The Social Network (2010)

I was a tad bit sceptic about watching a film about .... Facebook. How interesting can that really be, I thought. Oh well. David Fincher made an entertaining film about a ruthless, antisocial world from which "new social media" evolve. It's an interesting contrast, and a scary one, too. What makes the film a little bit creepy is that it takes place in the present. We get a story (I'm not really interested in how true it is) about how Facebook evolved from idea to multi-million network. This has happened in a very short time. Nobody knows what Facebook will become and it is hard to spell out its meanings. Even though The Social Network did not make an eternal imprint on my heart, it was told gracefully so as to create the right kinde of surge. And David Fincher has an impeccable sense for surroundings and scene construction.
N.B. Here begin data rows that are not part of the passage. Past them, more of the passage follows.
{"formula": "CaMgAu", "sg": "Pnma, No. 62", "xc": "r²SCAN", "pressure coefficient of the highest-frequency mode [cm-1/GPa]": 6.2, "Grüneisen parameter of the highest-frequency mode": 1.39, "minimum mode Grüneisen parameter for frequencies at or above 50 cm-1": 1.1, "B0 [GPa]": 54}
{"formula": "RbNaO", "sg": "P4/nmm, No. 129", "case": "T = 300 K", "xc": "r²SCAN", "frequency ω at which the normalized cumulative κL of 100 nm grains reaches 50% [cm^-1]": 116, "frequency ω at which the normalized cumulative κL of 100 nm grains reaches 90% [cm^-1]": 275}
{"formula": "double perovskite Ba2LuRuO6", "case": "T = 300 K", "xc": "r²SCAN", "median free path of the heat carriers [nm]": 25, "thermal-conductivity-weighted median phonon group velocity [km s⁻¹]": 2.8, "median τph (heat carriers) [ps]": 12}
{"formula": "MgZn2Te3", "sg": "Cc, No. 9", "xc": "r2SCAN+rVV10", "average phonon frequency of the Mg atoms [cm^-1]": 235, "average phonon frequency of the Zn atoms [cm^-1]": 136, "average phonon frequency of the Te atoms [cm^-1]": 109}
{"formula": "Na6MnO4", "sg": "P6_3mc, No. 186", "case": "T = 300 K", "xc": "r2SCAN+U", "frequency ω at which the normalized cumulative κL of 100 nm grains reaches 50% [cm^-1]": 55, "frequency ω at which the normalized cumulative κL of 100 nm grains reaches 90% [cm^-1]": 211}
{"formula": "SrSbO2Cl", "sg": "Cmcm", "xc": "r²SCAN", "u_rms(Sr) along a at 298 K [angstrom]": 0.095, "rms vibrational amplitude of Sr in the b direction at 298 K [angstrom]": 0.099, "Sr c-axis RMS displacement at 298 K [angstrom]": 0.090, "u_rms(Sb) along a at 298 K [angstrom]": 0.089, "rms vibrational amplitude of Sb in the b direction at 298 K [angstrom]": 0.087, "Sb c-axis RMS displacement at 298 K [angstrom]": 0.071}
{"formula": "tetragonal Na3PS4", "case": "p-type carriers", "xc": "r2SCAN + SOC", "absolute Seebeck coefficient S(T = 600 K) at doping level N = 1e+18 cm⁻³ [uV/K]": 711, "absolute Seebeck coefficient S(T = 600 K) at doping level N = 1e+19 cm⁻³ [uV/K]": 513, "absolute Seebeck coefficient S(T = 600 K) at doping level N = 1e+20 cm⁻³ [uV/K]": 318, "absolute Seebeck coefficient S(T = 600 K) at doping level N = 1e+21 cm⁻³ [uV/K]": 142}
{"formula": "Ga2Te3", "sg": "Imm2, No. 44", "case": "p-type carriers", "xc": "HSE06 + SOC", "absolute Seebeck coefficient S(T = 600 K) at doping level N = 1e+18 cm⁻³ [uV/K]": 596, "absolute Seebeck coefficient S(T = 600 K) at doping level N = 1e+19 cm⁻³ [uV/K]": 398, "absolute Seebeck coefficient S(T = 600 K) at doping level N = 1e+20 cm⁻³ [uV/K]": 204, "absolute Seebeck coefficient S(T = 600 K) at doping level N = 1e+21 cm⁻³ [uV/K]": 45}
{"formula": "Ag2HgSiSe3S", "sg": "Cm, No. 8", "xc": "r2SCAN+rVV10 and r2SCAN", "remark": "signs depend on the cell's orientation", "e11 [C/m2]": 0.75, "e12 [C/m2]": -0.54, "e13 [C/m2]": -0.16, "e15 [C/m2]": -0.33, "e24 [C/m2]": 0.13, "e26 [C/m2]": -0.29}
{"formula": "MoPO4", "sg": "Cmcm, No. 63", "case": "T = 600 K", "xc": "r2SCAN+U", "size of cubic forces relative to harmonic forces in per cent for classical thermal motion": 18, "4ph percentage of the scattering rate of heat-carrying modes": 10, "percentage contribution of tunneling to thermal conductivity": 3}
{"formula": "Tb2Cu(SO4)2(TeO3)2", "sg": "P-1, No. 2", "xc": "r²SCAN", "u_rms(Te) along a at 298 K [angstrom]": 0.072, "rms vibrational amplitude of Te in the b direction at 298 K [angstrom]": 0.082, "Te c-axis RMS displacement at 298 K [angstrom]": 0.079, "u_rms(S) along a at 298 K [angstrom]": 0.085, "rms vibrational amplitude of S in the b direction at 298 K [angstrom]": 0.078, "S c-axis RMS displacement at 298 K [angstrom]": 0.080}
{"formula": "double perovskite Sr2CuTeO6", "xc": "r²SCAN", "phonon free energy at 50 K [meV atom⁻¹]": 58, "phonon free energy at 100 K [meV atom⁻¹]": 57, "phonon free energy at 200 K [meV atom⁻¹]": 45, "phonon free energy at 298 K [meV atom⁻¹]": 26, "phonon free energy at 600 K [meV atom⁻¹]": -71, "phonon free energy at 1000 K [meV atom⁻¹]": -256}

The major problem is perhaps the dabblings with psychology. What was it that drove Zuckerberg - really? The Social Network is dangerously close to saying: well - it was because of a girl.

What is more, The Social Network does not buy into the glorified image of creativity and the self-made entrepreneur. At least: an American movie that does not celebrate "the business opportunity" and that does not serenade the virtue of being ambitious. "We have to expand" is here depicted as a rather uncanny catchphrase. We have to expand because we can ... and we must ... for some reason.